[Excerpt provided Boundary: Start]

"One hell of a photograph"
A little while ago, I decided to change the brand of toothpaste I was using. I had used the old brand for ages, but its price kept going up. At some stage, they decided to shrink the size of the tube instead of increasing the price (which obviously was just another price increase). One of the reasons why I had stuck with that particular brand was the fact that I dreaded the idea of picking another one: each brand has dozens of variations of toothpaste. How do you pick something?
Whenever I go back to Germany, I'm reminded how insane some aspects of the US actually are. At times, I've run out of toothpaste in Germany. At a drugstore or supermarket, I always ended up being confused about having so few choices -- until I realized that you don't actually need 50+ different types of toothpaste to choose from (50 is probably less than what my supermarket here carries: there are at least five brands, and many of them have over a dozen variations each).
Also, if memory serves me well, having too many options to choose from vastly increases people's unhappiness. This turned out much too easy to find: "Research shows that if you’re surrounded by an abundance of options, you typically end up less satisfied with your final decision than if you’d been given fewer options in the first place."
At the supermarket the other day, I was unable to remember which specific type of some other brand I had bought before. So I went with the cheapest option. As far as I can tell, it works perfectly well, and it does all the things it's supposed to be doing.
What I hadn't seen, though, was something that has kept me amused for days now. On the tube, it says "Great Regular Flavor". This is incredible, isn't it? To begin with, if you buy the cheapest option of this well-known brand, there's no official flavour ("Mint" or "Spearmint" or whatever else). It's just "regular" (which, as it turns out, is mint after all).
But while it's just "regular" flavour, it's not any "regular" flavour. It's "great regular" flavour. It is as if they couldn't help themselves: while they don't want all those cheapskates like yours truly to buy the cheapest option (which tastes just as good as the options that cost a solid $2 more), they also want to make sure that said cheapskates know they made a "great" choice, their cheapskateness notwithstanding.

[Excerpt provided Boundary: End]

• _What you need to do_
1. Please list the four different words or phrases that appear in quotation marks in the paragraph of the toothpaste text that begins "What I hadn't seen, though".
2. According to the toothpaste text, what did the old brand do at some stage instead of increasing the price?

[Recorded information Boundary: Start]

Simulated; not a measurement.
{"formula": "LiCa2AtO6", "space_group": "R-3", "property": "relaxed structure and formation energy", "method": {"name": "r²SCAN", "program": "our DFT code", "known_error": "On oxides and halides in our tests, it missed measured formation enthalpies by 0.07 eV per atom and volumes by 1% on average."}, "notes": ["A learned potential took the relaxation's first steps, and DFT finished it. No distortion of lower symmetry was looked for, except any that an order of spins or orbitals brings, so the crystal may be unstable against one.", "The values with spin–orbit coupling rest on a further run, with no atom moved. All the others leave it out. In our tests on six compounds, our DFT code and VASP differed by 0.01 eV per atom on average in the coupling's effect on the formation energy.", "The hull is built from a list of measured and predicted phases of these elements, in the same method. Most of those were relaxed by a learned potential and then loosely by DFT, which in a few left the potential's cell as it was.", "Through its 6 O, Li shares faces with 2 Ca, edges with 6 Ca, and corners with 6 At. Through its 9 O, Ca shares faces with 1 Li and 1 At, edges with 3 Li, 6 Ca and 3 At, and corners with 6 Ca. Through its 6 O, At shares faces with 2 Ca, edges with 6 Ca, and corners with 6 Li.", "Our list of phases has no other structure of this formula, so none was compared.", "Nearly all the compounds of At from which the hull is built are copies of like elements' compounds, so a missing competing phase is likelier than usual.", "Spin–orbit coupling, left out unless a result names it, is strong in At. In our r²SCAN tests it raised four astatides' formation energies by 0.2 eV per At atom, lowered KAtF₄'s by as much, and narrowed the astatides' gaps by up to 0.9 eV.", "Astatine has no stable isotope, so this crystal is radioactive.", "The gap in r²SCAN is typically 20 to 30% too narrow, by our tests."], "values": {"formation_energy_eV_per_atom": -1.814, "energy_above_hull_meV_per_atom": 39, "band_gap_eV": 2.05, "gap_is_direct": false, "least_direct_gap_eV": 2.27, "density_g_per_cm3": 5.19, "volume_Å3_per_atom": 12.57, "magnetic_order": "none", "formation_energy_with_spin_orbit_eV_per_atom": -1.738, "band_gap_with_spin_orbit_eV": 2.09, "least_direct_gap_with_spin_orbit_eV": 2.31, "dimensions_of_bonding": 3, "is_polar": false, "nearest_neighbours_Å": {"At–O": 1.98, "Li–O": 2.13, "Ca–O": 2.32}, "neighbours": {"Li": "6 O at 2.13 Å [LiO₆ octahedron, angles 85 to 95°]", "Ca": "9 O (3 at 2.32, 3 at 2.68 and 3 at 2.99 Å) [3 more O at 3.35 Å]", "At": "6 O at 1.98 Å", "O": "1 At at 1.98 Å, 1 Li at 2.13 Å and 3 Ca (1 at 2.32, 1 at 2.68 and 1 at 2.99 Å)"}, "shortest_distances_of_other_pairs_Å": {"Ca–At": 3.29, "Li–Ca": 3.43, "Ca–Ca": 3.86}, "lowest_mixture_of_other_formulas": [{"formula": "Ca3AtO6", "space_group": "R-3", "share_of_atoms": 0.64, "formation_energy_eV_per_atom": -2.19, "structure_is_by_analogy": true}, {"formula": "Li5AtO6", "space_group": "C2/m", "share_of_atoms": 0.24, "formation_energy_eV_per_atom": -1.545, "structure_is_by_analogy": true}, {"formula": "CaAt2O6", "space_group": "P2_1/c", "share_of_atoms": 0.072, "formation_energy_eV_per_atom": -1.103, "structure_is_by_analogy": true}, {"formula": "O2", "space_group": "C2/m", "share_of_atoms": 0.048, "formation_energy_eV_per_atom": -0.028, "structure_is_from": "the Materials Project"}], "energy_above_that_mixture_meV_per_atom": 39}, "structure": {"cell": {"a": 5.668, "c": 13.551}, "sites": [["Li", "3a", 0, 0, 0], ["Ca", "6c", 0, 0, 0.2575], ["At", "3b", 0, 0, 0.5], ["O", "18f", 0.0211, 0.4196, 0.2514]], "relaxed_in": "r²SCAN", "before_relaxation": {"source": "a guess, made by putting other elements into another crystal's structure, with its cell estimated from like compounds, by learned potentials and a fit to DFT's volumes", "space_group": "R-3", "cell": {"a": 5.684, "c": 13.475}, "sites": [["Li", "3a", 0, 0, 0], ["Ca", "6c", 0, 0, 0.2512], ["At", "3b", 0, 0, 0.5], ["O", "18f", 0.013, 0.4175, 0.2518]]}}, "notes_on_the_results": {"notes": ["The formation energy is relative to bcc Li, fcc Ca, solid At₂ (a calculated form, as the solid has never been made) and O₂ molecules.", "The relaxed crystal is itself among the listed phases, one built by analogy with a form of LiCa₂IO₆.", "No moments survive from a start with parallel spins.", "The band gap is indirect, from the zone-boundary point k = (0.5, 0, 0.5) to Γ. The least direct gap lies at Γ. Here k is in the reciprocal axes of the conventional cell."]}, "run_times": {"relaxation_and_ground_state": ["The learned potential PET-MAD, first guess at the structure, which DFT may not use (10 atoms): 16 s on 4 vCPUs (AMD EPYC).", "Our DFT code, r²SCAN single point, 3 runs (10 atoms): from 7 s (4×4×4 k-mesh) to 23 s (7×7×7 k-mesh) on 4 vCPUs (Intel Xeon), summing to 47 s.", "Our DFT code, r²SCAN relaxation (10 atoms, 4×4×4 k-mesh, 12 steps): 60 s on 4 vCPUs (Intel Xeon).", "Our DFT code, r²SCAN single point with band energies, 2 runs (10 atoms, 4×4×4 k-mesh): 13 s (bands at 40 k-points) and 16 s (bands at 89 k-points) on 4 vCPUs (Intel Xeon).", "Our DFT code, r²SCAN+SOC single point with band energies (10 atoms, 4×4×4 k-mesh, bands at 9 k-points): 50 s on 4 vCPUs (Intel Xeon).", "Together these used 13 vCPU-minutes."]}}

[Recorded information Boundary: End]

• _Problem solutions_
1.
- Great Regular Flavor
- Mint
- Spearmint
- regular

2. It shrank the size of the tube.